Don’t hold on to the things that hold you back
If a person were bound by ropes and were struggling for freedom, we would expect them to break the ropes, not hold on to them.
Such illogical holding on to the things that hold one back is most graphically evident in addicts, who deem as life’s most important thing the very substance that makes their life unproductive and miserable. Their addiction dominates their life and obstructs them in developing whatever abilities they have and making corresponding contributions.

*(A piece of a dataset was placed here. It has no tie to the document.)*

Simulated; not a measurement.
{"step": "C–H + H on an anion → bare C + H₂, in a cell of charge +1", "site": "a dangling bond on C, backed by three Si (a C adatom over a second-layer C)", "place": "0.5 Å into the amorphous SiO₂ from interface 1, the Si face, (0001), of 4H-SiC under nitrided SiO₂", "stack": "nitrided SiO₂ on the polar faces of 4H-SiC", "series": ["H that takes the H off one passivated site (at H182, a dangling bond on C, backed by three Si (a C adatom over a second-layer C)) in a stack of nitrided SiO₂ on the polar faces of 4H-SiC, by that H", "the step X–H + H on an anion → bare X + H₂, in a cell of charge +1 (X is the site's own atom), at the dangling bonds in a stack of nitrided SiO₂ on the polar faces of 4H-SiC"], "model": "The clean cell has 283 atoms and is 11.1 × 11.1 Å in the plane. It repeats 15 Å of 4H-SiC and 12 Å of amorphous SiO₂, with no vacuum. In the plane the 4H-SiC has r²SCAN's lattice constant (a = 3.078 Å). The film is one small, fully bonded network of about 2.3 g/cm³, which stands in for the glass. It has five N atoms near interface 1, but its band edges and permittivity are taken as the pure oxide's. Interface 1 has six Si–O and five Si–N bonds to the film, with one C adatom on three Si. Interface 2 has three C–Si and three C–O bonds to the film, with eight threefold N atoms in place of C. The cell is one of 48 networks that were annealed by switching bonds under a model of springs, with three H atoms on chosen sorts of site. The learned potential PET-MAD relaxed the lowest, and r²SCAN chose among eight for a low energy, a clean gap, a small field in the channel and a usual density. The cell was aged until 47 anneals and pushes with PET-MAD proposed nothing that r²SCAN put 0.01 eV lower. r²SCAN then relaxed its atoms and its period. A real interface has many local structures, and this is only one.", "method": "Plane-wave PAW DFT in our DFT code, with waves that fade out about a cutoff of 510 eV and end at 561, the one k-point (¼, ¼, ¼) and 0.01 eV of Gaussian smearing. A model of springs sketched routes for this step, with its possible partners and the sides from which they meet. PET-MAD and another learned potential followed those, and proposed 8 routes. The meta-GGA r²SCAN took a single point at each one's top, and relaxed the ends of each, with all atoms free in a fixed lattice. It ran a climbing-image nudged elastic band of five inner images on 1 of them. The screened hybrid HSE06 then relaxed that route's ends and band again. The values in the double range-separated hybrid HISS are single points on HSE06's structures. A charge's periodic images are removed by this study's own solution of Komsa and Pasquarello's model for layered dielectrics. A band edge is the bulk's in the same functional, lined up by the potential in its layer. Every functional's start, top and end were solved with a search for lower electronic states. This is one step at one site of one model, and another mechanism can be lower. The energies have no vibrations, tunnelling or temperature.", "known_errors": "Against 10 measured activation energies of H₂'s reaction with dangling bonds and of the H's loss, with zero-point terms, HSE06 was 0.35 eV off on average (16% of their size). That missed our marks, but beat predicting no change between like cases. The others' mean misses were: HISS 0.36 eV (17%), r²SCAN 0.39 eV (18%). At the Si and Ge of a channel, its barriers counted from H₂ in the gas were on average 0.33 eV too low (21%), and its energies to free an H atom 0.48 eV too high (18%). Those are all in Si, SiGe, SiC or SiO₂, and no other material's, passivant's or step's energy was checked. In 48 cases drawn at random, a wider search from another seed found a top over 0.1 eV lower in r²SCAN for 3, by up to 0.18 eV (10% of its barrier). In 46 cases, VASP's r²SCAN barrier on the same structures differed by 0.02 eV on average (1.5%). A site alone was relaxed once from the clean stack's structure, with no search for lower forms. A separate search found a neutral form over 0.1 eV lower in HSE06 for 36 of 135 vacancies and 2 of 177 dangling bonds, by 0.55 eV on average (43% of the top's height over the separated parts) and up to 1.8.", "notes": ["In HSE06 and r²SCAN the step between the relaxed ends differs from its name, as C152–C181 also forms.", "In HSE06 and r²SCAN the program warned that an end may lie above its minimum, which would make the barrier from it too low.", "In HSE06 the path passes a well of at least 1.99 eV, so it is more than one step, and only one of its tops was climbed.", "In HSE06 the path dips at least 1.72 eV under its start on that side of the top, so the barrier from that dip is higher.", "In r²SCAN the path passes a well of at least 1.79 eV, so it is more than one step, and only one of its tops was climbed.", "In r²SCAN the path dips at least 1.79 eV under its start on that side of the top, so the barrier from that dip is higher.", "In r²SCAN another route's start, with the reactants placed otherwise, lies 0.09 eV under this one's, so the barrier from there is that much higher."], "conventions": "The reaction energy is the end's less the start's. Each is this route's own local minimum, with the reactants or the products side by side, and their lowest form can lie well under it. Atoms keep their numbers in the clean stack, but for added ones and the site's own H, which follow those, and z runs across the layers. Each near atom is given in one periodic image, so a bond may cross the cell's edge. An IAO charge is an atom's charge in our DFT code's intrinsic atomic orbitals. This thin cell's gap is wider than the bulk's, so it can hold a carrier on atoms that it would leave in a thick layer.", "bonds_in_HSE06": {"broken": ["C181–H284", "O282–H285"], "formed": ["C152–C181", "H284–H285"]}, "barrier_eV": {"HSE06": 1.22, "HISS": 1.3, "r²SCAN": 1.06}, "reverse_barrier_eV": {"HSE06": 0.94, "HISS": 1.05, "r²SCAN": 0.98}, "reaction_energy_eV": {"HSE06": 0.27, "HISS": 0.25, "r²SCAN": 0.08}, "eV over the neutral dangling bond alone, H₂ in the gas and a hole at the valence edge of 4H-SiC": {"start": {"HSE06": -2.81, "HISS": -3.17, "r²SCAN": -2.18}, "top": {"HSE06": -1.59, "HISS": -1.87, "r²SCAN": -1.12}, "end": {"HSE06": -2.54, "HISS": -2.92, "r²SCAN": -2.1}}, "agreement_of_the_functionals": {"spread_of_the_barrier": "0.24 eV, or 20% of HSE06's barrier", "all_give_the_reaction_energy_one_sign": true}, "paths": {"HSE06": {"distance_along_it_angstrom": [0.0, 1.08, 2.94, 4.5, 6.39, 8.15, 9.16], "uncorrected_energy_eV": [0.0, 0.27, -1.72, 1.27, 0.41, 0.4, 0.39], "lengths_angstrom": {"C152–C181": [2.32, 2.35, 2.46, 2.06, 1.67, 1.67, 1.67], "C181–H284": [1.1, 1.1, 1.08, 1.54, 3.12, 3.53, 3.93], "O282–H285": [0.98, 1.12, 2.37, 2.22, 2.41, 3.21, 2.54], "H284–H285": [1.93, 1.79, 1.76, 0.81, 0.74, 0.74, 0.74]}}, "r²SCAN": {"distance_along_it_angstrom": [0.0, 1.84, 2.67, 4.14, 5.57, 7.43, 8.29], "uncorrected_energy_eV": [0.0, -1.35, -1.79, 1.11, 0.25, 0.21, 0.19], "lengths_angstrom": {"C152–C181": [2.33, 2.43, 2.47, 2.09, 1.68, 1.69, 1.69], "C181–H284": [1.1, 1.09, 1.09, 1.52, 2.91, 3.69, 4.24], "O282–H285": [0.98, 2.13, 2.35, 2.22, 2.55, 2.53, 2.63], "H284–H285": [1.94, 1.72, 1.76, 0.81, 0.74, 0.74, 0.74]}}}, "hydrogen's_vibrations_in_r²SCAN": {"moving_atoms_with_all_others_held": ["H284", "H285"], "harmonic_modes_per_cm": {"start": [392, 869, 960, 1087, 2878, 3352], "top": ["507i", 327, 495, 557, 731, 3447], "end": [72, 129, 178, 221, 287, 4424]}, "zero_point_energy_to_add_eV": {"barrier": {"H": -0.247, "D": -0.175}, "reverse_barrier": {"H": 0.015, "D": 0.011}, "reaction_energy": {"H": -0.262, "D": -0.185}}}, "rates": {"about": "Estimates as (kT/h) exp(−barrier/kT), with any zero-point term above, and with no entropy or tunnelling. They are for atoms that already lie as at that end, so the supply of a reactant isn't in them. A barrier under 0.15 eV has none, nor has a path with no top between its ends, or an end that is held or that lies over a dip. The isotope ratio is from the harmonic partition functions of the modes above. An error of 0.1 eV is a factor of 18 at 125 °C, and of 6 at 400 °C.", "reverse at 125 °C": {"log10_per_second": {"HSE06": 0.8, "HISS": -0.6, "r²SCAN": 0.3}, "spread_in_decades": 1.4, "rate_over_that_with_D_for_every_moving_H": 1.8}, "reverse at 400 °C": {"log10_per_second": {"HSE06": 6.0, "HISS": 5.2, "r²SCAN": 5.7}, "spread_in_decades": 0.8, "rate_over_that_with_D_for_every_moving_H": 1.7}}, "electrons_in_HSE06": {"gap of 4H-SiC, eV": 3.13, "start": {"iao_charges": {"H284": 0.17, "H285": 0.43, "C181": -0.84, "O282": -0.74}}, "top": {"iao_charges": {"H284": 0.18, "H285": 0.18, "C181": -0.7, "O282": -0.91}}, "end": {"iao_charges": {"H284": 0.0, "H285": -0.01, "C181": -0.65, "O282": -0.9}}}, "ends_in_HSE06": {"start": [{"atom": "H284", "bonds_angstrom": {"C181": 1.097}}, {"atom": "H285", "bonds_angstrom": {"O282": 0.978}}, {"atom": "C181", "bonds_angstrom": {"H284": 1.097, "Si166": 1.998, "Si168": 2.038, "Si178": 2.053}, "bond_angles_degrees": [81.8, 82.0, 82.8, 126.8, 128.7, 136.1]}, {"atom": "O282", "bonds_angstrom": {"H285": 0.978, "Si211": 1.771, "Si210": 1.79}, "bond_angles_degrees": [117.1, 119.5, 119.9]}], "end": [{"atom": "H284", "bonds_angstrom": {"H285": 0.743}}, {"atom": "H285", "bonds_angstrom": {"H284": 0.743}}, {"atom": "C181", "bonds_angstrom": {"C152": 1.67, "Si178": 1.892, "Si166": 1.894, "Si168": 1.915}, "bond_angles_degrees": [62.4, 63.5, 63.8, 100.8, 101.5, 101.5]}, {"atom": "O282", "bonds_angstrom": {"Si211": 1.65, "Si210": 1.652}, "bond_angles_degrees": [117.1]}]}, "near_atoms_in_HSE06_angstrom": {"start": {"H285": [-0.92, 1.07, -0.05], "H284": [0.5, -0.23, -0.18], "C181": [0.45, -0.15, -1.28], "O282": [-1.0, 1.98, 0.3], "Si178": [-0.65, 0.93, -2.63], "Si211": [0.47, 2.86, 0.76], "Si166": [0.09, -1.62, -2.58], "O234": [0.93, 2.21, 2.17], "Si168": [1.95, 0.29, -2.59], "O268": [-2.96, -1.25, -0.9], "C152": [0.48, -0.13, -3.6], "O264": [2.24, -1.46, 2.47], "O256": [-0.02, -2.76, 2.39], "N189": [1.38, 3.34, -0.6], "Si210": [-2.46, 2.95, -0.05], "C160": [-2.46, 0.59, -3.12], "O232": [-3.36, 1.97, -0.93], "C153": [-0.39, 2.8, -3.03], "O278": [-0.31, 4.18, 1.25], "C151": [1.33, -3.03, -2.96], "C155": [2.56, 2.05, -3.03], "O266": [-3.44, -2.57, 1.3], "O226": [-3.16, 3.34, 1.3], "O246": [-1.21, 2.72, 3.65], "N186": [-1.84, 4.32, -0.8], "O240": [-2.44, 0.41, 4.37], "Si205": [-0.87, 5.33, 0.23]}, "top, those over 0.1 Å from the start": {"H285": [0.0, 0.0, 0.0], "H284": [0.69, -0.42, 0.04], "C181": [0.44, -0.17, -1.46], "Si211": [0.35, 2.83, 0.73], "Si210": [-2.36, 2.86, -0.03]}, "end, those over 0.1 Å from the start": {"H285": [-1.37, -0.2, 1.37], "H284": [-1.02, -0.68, 1.83], "C181": [0.46, -0.12, -1.77], "O282": [-0.97, 1.99, 0.15], "Si178": [-0.76, 1.06, -2.62], "Si211": [0.36, 2.79, 0.71], "Si166": [0.05, -1.76, -2.62], "Si168": [2.1, 0.34, -2.64], "C152": [0.47, -0.12, -3.44], "O256": [0.06, -2.83, 2.36], "Si210": [-2.35, 2.87, -0.04]}}, "other_routes_in_r²SCAN": ["Its start relaxed to quite another structure."], "run_times": ["r²SCAN relaxation in our DFT code (283 atoms): 42 s on 16 vCPUs (AMD EPYC).", "r²SCAN single point with a search for lower states in our DFT code, 5 runs (282 to 284 atoms): 96 to 209 s each on 16 vCPUs (AMD EPYC, Intel Xeon, Intel Xeon 6975P-C).", "sketches of the reaction's routes from a model of springs: 5 s on 2 vCPUs (AMD EPYC).", "searches for saddles and their ends with a learned potential, and not DFT (284 atoms): 30 s on one shared H100.", "r²SCAN single point in our DFT code, 8 runs (284 atoms): 48 to 223 s each on 16 vCPUs (AMD EPYC 9755, Intel Xeon).", "r²SCAN relaxation of a reaction's end in our DFT code, 19 runs (282 to 284 atoms): 72 to 331 s each on 16 vCPUs (AMD EPYC, AMD EPYC 9755, Intel Xeon).", "search of the reaction's routes with the learned potential PET-MAD (284 atoms): 1,247 s on 16 vCPUs (AMD EPYC).", "r²SCAN elastic band in our DFT code (284 atoms): 1,974 s on 16 vCPUs (Intel Xeon).", "HSE06 relaxation in our DFT code (283 atoms): 272 s on 16 vCPUs (AMD EPYC).", "HSE06 single point with a search for lower states in our DFT code, 4 runs (283 to 284 atoms): 30 to 34 s each on one H100.", "HSE06 relaxation of a reaction's end in our DFT code, 3 runs (282 to 284 atoms): 307 to 1,178 s each on 16 vCPUs (AMD EPYC, Intel Xeon).", "HSE06 elastic band in our DFT code (284 atoms): 2,770 s on 32 vCPUs (AMD EPYC).", "HSE06 single point with a search for lower states in our DFT code (282 atoms): 440 s on 32 vCPUs (AMD EPYC).", "HISS single point with a search for lower states in our DFT code, 3 runs (284 atoms): 46 to 47 s each on one H100.", "HISS single point with a search for lower states in our DFT code (283 atoms): 56 s on one H200.", "HISS single point with a search for lower states in our DFT code (282 atoms): 865 s on 32 vCPUs (Intel Xeon).", "r²SCAN displacements of hydrogen in our DFT code, 3 runs (284 atoms): 285 to 470 s each on 16 vCPUs (AMD EPYC, Intel Xeon)."]}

This principle of holding what holds us back applies to not just addicts but everyone – just that our attachments may be less evident or damaging. Our failing may not be a substance at all. It may even be a belief, a self-deluding misconception about something. While specific misbeliefs may disempower us in specific ways, we often have a generic misbelief that chokes our capacity to go ahead in life towards our full potential.
That generic misbelief is materialism, the notion that pleasure is found only in material things. Worldly things offer some pleasure, but obsessing over them traps us in material consciousness. Such consciousness blinds us to life’s higher purposes and numbs us to spiritual joys. The Bhagavad-gita (02.44) cautions that attachment to sensual indulgence erodes the determination necessary for spiritual growth.
To achieve our full potential for contribution and satisfaction, we need to redefine our conceptions of happiness. The Gita explains that we are at our core souls. We are the eternal parts of Krishna, the all-attractive source of all pleasure. By connecting with him through bhakti-yoga, we can find lasting fulfillment in loving service to him.
By holding on to him through inner remembrance and outer service, we can let go of the things that hold us back and grow towards making meaningful contribution and finding lasting satisfaction.